Without innovative business models, many existing smart meter providers will find they’re irrelevant
RETWEET THIS QUOTE Visualising this data for the consumer allows the utility-consumer relationship to develop beyond the billing full-stop of the meter, and beyond into new areas of opportunity.
For example, the UK’s Department of Energy and Climate Change has created the Data Communications Company (DCC), which is intended to allow authorized third parties to provide services direct to consumers – once they have granted permission to use their energy consumption data – offering new routes for consumers to receive energy services and advice on how to reduce their energy usage.
However, consumers are increasingly aware of the value of their personal data, and smart metering and energy usage data can give particularly startling insights into private lives.
A data leak or breach could pose significant brand damage to a utility, and would inevitably increase churn rates. Not only that, but once the DCC is operational, any authorized third party can have access to a customer’s smart meter data – whether it be price aggregator or retailer – not only to provide consumers with energy insight, but also the best tariff based on their energy use.

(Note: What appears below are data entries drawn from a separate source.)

ZrPd4Au3 (I4/mmm) was studied in r²SCAN, where its V/N equals 16.5 Å³/atom.
Within r2SCAN+rVV10, Li2Nb4O11 (C2/m) is found to have a conduction-band mass along the layers of 1.0 m_e, a DOS effective mass md* of the conduction band of 3.1 m_e, a NC (300 K) of 1.4e+20 per cm³, an energy difference between the first and second conduction bands of 0.70 eV, a hole effective mass mh* of 5.6 m_e and a hole effective mass parallel to the layers of 7.2 m_e.
La3Mg7Ag4 (C2/m) was studied in r²SCAN, where its color coordinate L* equals 85, its a* coordinate in CIELAB color space equals -1, its CIELAB b* equals 7 and its C* (CIELAB color) equals 7.
Cs2B12H12 (Fm-3) was studied in r²SCAN, where its K0 equals 11 GPa.
Within r2SCAN shifted to the HSE06 gap, LiHfF5 (C2/c) is found to have a refractive index at 589 nm for light polarized along c of 1.40, a refractive index along the b axis at 589 nm of 1.44 and a n(589 nm) for E ⊥ bc of 1.44.
AgMgCo2F8 (Amm2) was studied in r2SCAN+U shifted to the HSE06 gap, where its computed absorption edge offset above Eg equals 0.00 eV, its direct optical absorption onset E_onset at 10 μm⁻¹ equals 0.89 eV, its direct contribution to the absorption coefficient at 589 nm equals 4.9 per μm and its η_max of an ideal 0.5 μm thick solar cell (direct transitions only) equals 21.0 %.
Within r²SCAN, LaZnGa2Al (I-4m2) is found to have an E_form of -0.58 eV atom⁻¹.
FeCo (P4mm) was studied in r²SCAN, where its Bader partial charge averaged over Fe sites equals 0.20 e and its Bader partial charge averaged over Co sites equals -0.20 e.
Within r²SCAN, CeNp2Zr3N6 (C2/m) is found to have a N(EF) with SOC of 0.54 per eV per atom.
Within r²SCAN, Pd4AgAu (Cmmm) is found to have a Bader partial charge averaged over Pd sites of -0.01 e, a Bader partial charge averaged over Ag sites of 0.23 e and a Bader partial charge averaged over Au sites of -0.19 e.
Sn2Se3 (P-3m1) was studied in r2SCAN+rVV10, where its g(EF) equals 0.32 per eV per atom.
Mn5Ru3 (Pmmm) was studied in r²SCAN, where its net magnetic moment μ equals 1.32 μ_B/atom.
Hf4VRu5 (P4/mmm) was studied in r²SCAN, where its distance between the nearest vanadium and ruthenium atoms equals 2.68 Å and its distance between the nearest hafnium and ruthenium atoms equals 2.77 Å.
Sc4SiSb (P21/m) was studied in r²SCAN, where its ρλ along the worst axis equals 89.6 ×10⁻¹⁶ Ω m².
Mg4RhPt3 (I4/mmm) was studied in r²SCAN, where its color coordinate L* equals 85, its a* coordinate in CIELAB color space equals 0.00, its CIELAB b* equals 6 and its C* (CIELAB color) equals 6.
HfMnSi (P-62m) was studied in r²SCAN, where its computed E_gap equals 0.00 eV.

DFT results

[r2SCAN+rVV10 shifted to the HSE06 gap] ordered NaMg0.5Zn0.5Sb [Ibam]: long-wavelength limit of the optical refractive index n∞ = 3.07, electronic dielectric constant = 9.40, n(589 nm) = 3.77, long-wavelength birefringence = 0.206, birefringence (λ = 589 nm) = 0.546, direct optical absorption onset E_onset at 1 μm⁻¹ = 1.97 eV
[r2SCAN+rVV10 shifted to the HSE06 gap] C12H14Br2SiZr [C2/c]: long-wavelength limit of the optical refractive index n∞ = 1.84, electronic dielectric constant = 3.38, n(589 nm) = 1.89, long-wavelength birefringence = 0.042, birefringence (λ = 589 nm) = 0.049, Abbe coefficient = 22
[r2SCAN shifted to the HSE06 gap] ScNbP2O12S [Cc]: long-wavelength limit of the optical refractive index n∞ = 1.73, electronic dielectric constant = 2.98, n(589 nm) = 1.76, long-wavelength birefringence = 0.026, birefringence (λ = 589 nm) = 0.032, Abbe coefficient = 25
[r2SCAN+rVV10 shifted to the HSE06 gap] Fr3Sb [Fm-3m]: long-wavelength limit of the optical refractive index n∞ = 2.89, electronic dielectric constant = 8.36, n(589 nm) = 3.52, direct optical absorption onset E_onset at 1 μm⁻¹ = 1.15 eV, calculated absorption threshold measured from the band-gap energy = 0.50 eV, direct optical absorption onset E_onset at 10 μm⁻¹ = 1.65 eV
[r2SCAN+rVV10 shifted to the HSE06 gap] Cs2Sr2SbP [P4mm]: long-wavelength limit of the optical refractive index n∞ = 2.42, electronic dielectric constant = 5.85, n(589 nm) = 2.91, long-wavelength birefringence = 0.040, birefringence (λ = 589 nm) = 0.023, direct optical absorption onset E_onset at 1 μm⁻¹ = 2.12 eV
[r2SCAN+rVV10 shifted to the HSE06 gap] C6H6LaNO8S [P-1]: long-wavelength limit of the optical refractive index n∞ = 1.77, electronic dielectric constant = 3.15, n(589 nm) = 1.83, long-wavelength birefringence = 0.336, birefringence (λ = 589 nm) = 0.407, Abbe coefficient = 19
[r2SCAN shifted to the HSE06 gap] calcium strontium orthosilicate [P21/m]: long-wavelength limit of the optical refractive index n∞ = 1.69, electronic dielectric constant = 2.87, n(589 nm) = 1.71, long-wavelength birefringence = 0.035, birefringence (λ = 589 nm) = 0.036, Abbe coefficient = 60
[r2SCAN+U shifted to the HSE06 gap] MnSi(BO3)2 [R-3]: long-wavelength limit of the optical refractive index n∞ = 1.75, electronic dielectric constant = 3.05, n(589 nm) = 1.76, long-wavelength birefringence = 0.067, birefringence (λ = 589 nm) = 0.069, Abbe coefficient = 75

Simulation summary

| formula | symmetry | system | functional | remark | result |
|---|---|---|---|---|---|
| the aqueous cleavage of the Hf-O bond of Hf(OH)3-OHf(OH)3 (a cluster model of HfO2) by OH⁻ | - | 4 further explicit waters, etchant at 1 mol/L, hydrolysis | ωB97M-V/SMD//B3LYP-D4 | this method missed its lab check; the change with temperature is unreliable; the metal has fewer neighbors than in many solids, so may react far more easily than its film; the metal may hold too few waters; ωB97M-V's barriers on metals are below measured ones; forms with a further bridge, which can be much lower, were left out | Gibbs energy of activation at 80 °C taken as the largest increase from the reactants or any preceding minimum 56.6 kJ/mol; log10 k (Eyring, per bond, k in s⁻¹, 80 °C, 1 M etchant) 4.5 |
| Al on Zn's site with added H near the interface of amorphous HfO2 on amorphous InGaZn4O7 | - | 2.3 Å into the amorphous InGaZn4O7 from interface 1 | HSE06 hybrid DFT | one site in one model; not checked against measurements | defect passivation energy, H₂ molecule reference, mid-gap Fermi level of amorphous InGaZn₄O₇ (negative = energy released) -1.51 eV |
| RuCp2 adsorbed on bare α-quartz SiO2(0001), closed by siloxane bridges | - | associative (non-dissociative) adsorption at 0.70 nm⁻² | r2SCAN+rVV10 | - | E_def,surf 0.00 eV; adsorbate deformation energy 0.01 eV; interaction energy of the deformed adsorbate and surface -0.46 eV; nonlocal vdW term of the adsorption energy -0.35 eV |
| initially bare amorphous InGaZnO4, after adsorbing 7.7 HBr per nm² | - | 1.16 nm² cell | r2SCAN+rVV10 | a rebuilt layer, which a real surface needn't reach; from a provisional projection; one patch of a glass that a learned potential made | mean pre-modification ICOHP of the unbroken back bonds to O for a lifted surface Zn atom that binds 3 added Br -2.58 eV; average ICOHP(Zn–O) after modification over the back bonds that remain intact for a lifted surface Zn bound to 3 added Br -1.85 eV |
| H-passivated Si₀.₇₅Ge₀.₂₅(001)-2×1, except at the reaction site, pseudomorphic to Si with −1.0% in-plane strain | - | reaction SiHCl3(g) → SiHCl2* + Cl* (dissociative adsorption; SiHCl2 goes to the Ge atom and Cl to the Si atom) at the two atoms of one dimer (bare Si and bare Ge), slab model with a 2.36 nm² lateral cell | transition-state theory on r2SCAN+rVV10 | this method missed its lab check on barriers; one random arrangement of the alloy | log10 k (s⁻¹) for barrier crossing from the adsorbed state, 800 °C 10.5; log10 k (s⁻¹) for barrier crossing from the adsorbed state, 1000 °C 10.7 |
| substitutional Ni at the W site 1.2 Å below the Si-terminated (112) surface of tetragonal WSi₂ | - | - | rev-vdW-DF2 | this method missed its lab check on pure metals | substitutional incorporation energy of Ni from its ferromagnetic elemental solid, with the displaced W placed in solid W 0.64 eV; energy of the impurity at this site relative to the same kind of site 5.1 Å deep (negative means more stable here) -0.69 eV |
| amorphous In-Ga-Zn oxide (In:Ga:Zn = 2:3:1) | - | O atom (bonded to 1 In and 2 Ga; 2.45 Å from the defect) at interstitial H (charge -1; as H on metal; nearest metals Ga at 1.6 Å, Zn at 1.7 Å, Ga at 2.5 Å, Ga at 3.0 Å and In at 3.0 Å) | HSE06 on r2SCAN geometries | such values missed their lab check; a learned potential made the glass; usually not the lowest form at this charge; includes a lasting rearrangement of the glass | C_Q(¹⁷O) 5.59 MHz |
| Cu(100) (clean surface) | - | ordered monolayer of the alkyne C20H38 (R-C≡CH → RCC* + ½ H2, R = octadecyl) | rev-vdW-DF2 | this kind of calculation missed its lab check | SAM packing density with the lowest energy per adsorbate (3.94 vs 4.51 vs 5.26) 3.94 molecules/nm² |
| amorphous In-Ga-Zn oxide (In:Ga:Zn = 1:1:2) | - | Zn atom (bonded to 4 O at 1.91 to 2.05 Å), defect-free, quenched sample 6 | r2SCAN meta-GGA | such values missed their lab check; a learned potential made the glass | ⁶⁷Zn quadrupolar coupling constant C_Q -17.1 MHz; quadrupolar asymmetry parameter ηQ 0.72 |
| W(NtBu)2(NMe2)2 adsorbed on bare α-Al2O3(0001) | - | associative (non-dissociative) adsorption at 0.73 nm⁻² | r2SCAN+rVV10 | - | E_def,surf 1.60 eV; adsorbate deformation energy 3.64 eV; interaction energy of the deformed adsorbate and surface -9.21 eV; nonlocal vdW term of the adsorption energy -1.20 eV |
| EtCp adsorbed on Co/Si-terminated CoSi2(110) | - | - | r2SCAN+rVV10//rev-vdW-DF2 | the same calculation in rev-vdW-DF2 missed its lab check | E_f (vs. CH₄(g), H₂(g)) 6.73 eV |
| hcp Ru | P6₃/mmc, no. 194 | Zn–vacancy pair, in the lowest-energy configuration along its migration path | GGA-PBEsol | a rival form or path lies close; this method missed its lab check | lowest eigenvalue of the elastic dipole tensor (positive for lattice expansion) -9.3 eV; middle principal value of the elastic dipole tensor Pij (positive = expands the crystal) -9.3 eV; largest principal value of the elastic dipole tensor (positive for lattice expansion) -5.4 eV |
| single O_Ir defect on a site 2.2 Å under the stepped (211) surface of Ir | - | oxygen relaxes away from the ideal site | BEEF-vdW on rescaled rev-vdW-DF2 geometries | the same calculation in rev-vdW-DF2 missed its lab check on pure metals; metastable, as the impurity lies over 1 eV lower away from the site | E_sub (O from H₂O(g) − H₂(g), Ir to Ir(s)) 3.60 eV; energy of the impurity at this site relative to the same kind of site 4.6 Å deep (negative means more stable here) -0.60 eV |
| first transition state in the aqueous cleavage of the Al-O bond of Al(OH)2(H2O)-OSi(OH)3 (a cluster model of a silicate of Al) by HCl | - | 3 further explicit waters, etchant at 1 mol/L, its parts already together, a path on which the metal first binds the new group; at this point: Al-Cl forms | ωB97M-V/SMD//B3LYP-D4 | - | Wiberg index of the scissile Al–O bond to the leaving group 0.58; central Al atomic charge (IAO) 1.48 e; IAO partial charge of the leaving oxygen atom -1.07 e; WBI(Al–Cl, forming) 0.26 |
| gas-phase dissociation Hf(EtCp)(NMe2)2 → Hf(EtCp)(NMe2) + NMe2 | - | - | r2SCAN-D4//ωB97X-D3(BJ) | not checked against measurements | dissociation energy at 0 K 3.94 eV |
| gaseous Co(OMe) | - | name: methoxocobalt | r2SCAN-D4//ωB97X-D3(BJ) | not checked against measurements; a ground state's spin is unsure; not a one-electron transition, so may not be a spectrum's first strong band | IE_v 7.66 eV |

This could see utilities become nothing more than pure commodity providers and open the door to aggregators, especially given pending legislation to create in-day switching, i.e. near real-time migration. Consumers will potentially welcome the aggregators that claim to guarantee consumers the cheapest tariff by switching regularly.

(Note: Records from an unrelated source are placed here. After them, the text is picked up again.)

Calculated properties

Cs2Au3Hg (Pmma) was studied in r2SCAN+rVV10, where its magnetic moment equals 0.00 μ_B/atom.

Within r2SCAN, from the optical spectrum, tetragonal Nb$_2$MoSn intermetallic (P4$_2$/mmc) is found to have a plasma frequency of the Drude term of 2.49 eV.

Within r2SCAN+rVV10, orthorhombic iridium tin arsenide IrSnAs (Pmn2$_1$) is found to have a mass per unit volume of 11.15 g/cc, an energy relative to competing phases of 77 meV per atom and an E$_{coh}$ per atom of 5.07 eV per atom.

trigonal LaYO$_2$Se (P3m1) was studied in r2SCAN, for one domain at 0 K, where its absolute c-axis piezoelectric strain coefficient d$_{33}$ equals 1.1 pC/N.

Within PBEsol with the coupling to phonons, rhombohedral hafnium zirconium nitride HfZrN$_2$ (R$\bar{3}$m) is found to have an electronic heat capacity coefficient γ$_{el}$ of 4.94 mJ/(mol K²).

trigonal TlInPo (P$\bar{3}$m1) was studied in r2SCAN+rVV10, where its mean atomic volume equals 33.8 A^3/atom.

trigonal strontium cadmium arsenide SrCd$_2$As$_2$ (P$\bar{3}$m1) was studied in Boltzmann equation in r2SCAN+rVV10, where its average κ$_{lat}$ (r2SCAN+vdW, 300 K) equals 3.24 W/(m K).

orthorhombic yttrium technetium silicide Y$_3$Tc$_2$Si$_3$ (Cmcm) was studied in r2SCAN, from the Fermi surface, where its direction-averaged plasma frequency equals 2.64 eV.

tetragonal calcium silver arsenide CaAg$_2$As$_2$ (I4/mmm) was studied in a learned potential, which relaxed it where DFT didn't, where its MLIP-relaxed volume equals 20.74 A^3/atom, its formation energy ΔE$_f$ predicted by a machine-learned interatomic potential (MLIP) for its own relaxed structure equals -0.392 eV per atom and its energy above hull after MLIP-only relaxation equals 123 meV per atom.

Within DFT-r2SCAN, monoclinic Ba$_2$BiTaO$_6$ is found to have an effective mass of electrons of 0.55 m₀.

Within DFT-r2SCAN, Zn2(NH2)F3 (P21/m) is found to have an electronic dielectric permittivity ε$_{el}$ (r2SCAN meta-GGA) of 2.48.

orthorhombic silicon diphosphide (SiP$_2$) (Pnnm) was studied in DFT-r2SCAN, where its mass per unit volume equals 3.10 g/cc, its energy relative to competing phases equals 46 meV per atom, its E$_{coh}$ per atom equals 3.92 eV per atom and its density of states at the Fermi energy equals 0.12 per eV per atom.

Within DFT-HSE06, Ruddlesden-Popper strontium orthostannate (I4/mmm) is found to have a theoretical bandgap of 4.60 eV. Experimentally, Sr2SnO4 (Cmce) has an optical gap of 4.6 eV (roughly, at an unstated temperature, by optical absorption).

Within r2SCAN+rVV10, SbTe2 (P-3m1) is found to have a maximum directional plasma frequency ω$_p$,max of 5.12 eV and a mean in-plane plasma energy ħω_p of 4.99 eV.

triclinic Zr$_3$Po$_3$Cl$_{14}$ (P$\bar{1}$) was studied in HSE06+D3, where its mean atomic volume equals 28.5 A^3/atom.

Li2MgSb (F-43m) was studied in DFT-r2SCAN, where its mean atomic volume equals 20.6 A^3/atom.

Within DFT-PBEsol, orthorhombic PbBiO$_2$F (P222$_1$) is found to have a mass per unit volume of 8.15 g/cc.

cubic rubidium thallium bromide RbTlBr$_3$ (Fm$\bar{3}$m) was studied in r2SCAN+rVV10, where its mean atomic volume equals 38.1 A^3/atom.

Nb6PdAu (Pm-3) (wavelength: 633, thickness: 10) was studied in DFT-r2SCAN, where its ⟨σ$_{abs}$⟩/V over the 700–1350 nm band for a small sphere in H₂O equals 2.8 μm² per μm³ and its mean interband contribution to Im ε between 800 and 2500 nm equals 77.1.

orthorhombic CaAu intermetallic (Pnma) was studied in DFT-r2SCAN, where its mass per unit volume equals 7.84 g/cc, its energy relative to competing phases equals -45 meV per atom, its E$_{coh}$ per atom equals 3.60 eV per atom and its density of states at the Fermi energy equals 0.48 per eV per atom.

Within DFT-r2SCAN, CsCl-type LuHg (Pm-3m) is found to have a mean atomic volume of 23.7 A^3/atom. As measured, it has a volume of 23.46 Å³/atom (diffraction).

monoclinic Bi$_3$O$_2$SCl$_3$ (Pm) was studied in r2SCAN+rVV10, where its mean atomic volume equals 21.4 A^3/atom.

tetragonal barium copper phosphide BaCu$_2$P$_2$ (I4/mmm) was studied in anisotropic Eliashberg theory in PBEsol, where its anisotropic Eliashberg T$_c$ equals 1.2 K.

Within DD-r2SCANH with spin-orbit coupling, Rb2(NO2)Br (Cm) is found to have a theoretical bandgap of 7.60 eV.

Within G0W0 from r2SCAN, monoclinic LiGe$_2$As$_3$ (Cc) is found to have a minimum over k of E$_c$(k) − E$_v$(k) in r2SCAN-based G0W0 of 1.03 eV and a G₀W₀/r²SCAN gap difference E$_g$(direct) − E$_g$(fundamental) of 0.21 eV.

tetragonal lithium metaborate was studied in DFT-PBEsol, where its enthalpy of formation equals -2.47 eV per atom. Experiment gives LiBO2 (P21/c) a formation enthalpy of -1032.2 kJ/mol (298.15 K).

tetragonal PtPoI (P4$_2$/mmc) was studied in r2SCAN+rVV10, where its enthalpy of formation equals -0.28 eV per atom.

Within DFT-r2SCAN, monoclinic RbCu$_3$Br$_2$Cl$_2$ (C2) is found to have a mean atomic volume of 27.0 A^3/atom.

Within DFT-r2SCAN, tetragonal molybdenum gallium germanide MoGaGe$_2$ (P4$_2$/mnm) is found to have a magnetic moment of 0.00 μ_B/atom.

tetragonal cesium cadmium phosphide CsCdP (P4/nmm) was studied in r2SCAN+rVV10, where its mass per unit volume equals 5.26 g/cc, its energy relative to competing phases equals -77 meV per atom and its E$_{coh}$ per atom equals 2.38 eV per atom.

orthorhombic sodium gold sulfide NaAu$_3$S$_2$ (Cccm) was studied in r2SCAN+rVV10, where its mass per unit volume equals 7.60 g/cc and its E$_{coh}$ per atom equals 3.46 eV per atom.

Within DFT-r2SCAN, Ca(SCN)2 (P-421m) is found to have a mean atomic volume of 18.1 A^3/atom. When Ca(SCN)2 (C2/c) is measured, the volume is 17.37 Å³/atom (diffraction).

Utilities learn from telcos
In a recent Deutsche Telekom report ‘How To Create Growth From The Connected Home’, we recommend that utilities consider emulating telcos by offering appliances on a subsidized basis, employing demand disaggregation technology and smart meters to provide flat rate energy charges, thereby providing greater differentiation, realising new revenues, increasing customer loyalty and improving customer retention.
Another threat for utilities is that today, many proprietary and incompatible solutions continue to enter the market.
If this industry is to mature and realise forecasted growth, opening up devices and platforms for seamless connectivity is absolutely essential. Fundamental to achieving this, is the open architecture that we have implemented for our white label connected home platform, as well as the utilization of open source software and third party developers via Eclipse SmartHome.
In Germany and Austria, we have partnered with leading utilities, including EnBW, Vattenfall, Rheinenergie, entega and eww Gruppe to provide a range of home energy management services designed to meet the needs of consumers and the regulatory environment.
For consumers, an open platform provides much better usability than several closed systems with limited features. For companies, a common foundation greatly accelerates the development of products and services with the benefit that virtuous circle can be created as multiple innovations arise from within the ecosystem.
It’s certainly true that the market volume of smart metering products and associated connected devices is about to increase dramatically, but the underlying results of this are still in the balance.
Without the creation of innovative business models many existing meter providers will find they’re irrelevant, and without robust steps to ensure consumer trust, new players may find the same all too easily. The challenge is just beginning, concludes Mr Rockmann.
Deutsche Telekom launched its connected home platform in late 2013 under the name QIVICON. The platform is available internationally as a white label solution, and supports the Eclipse Foundation/openHAB initiative. More than 30 partners use the platform, including Philips, Osram, Miele, eQ-3, Sonos, Samsung, Huawei, Netamo and Bosch.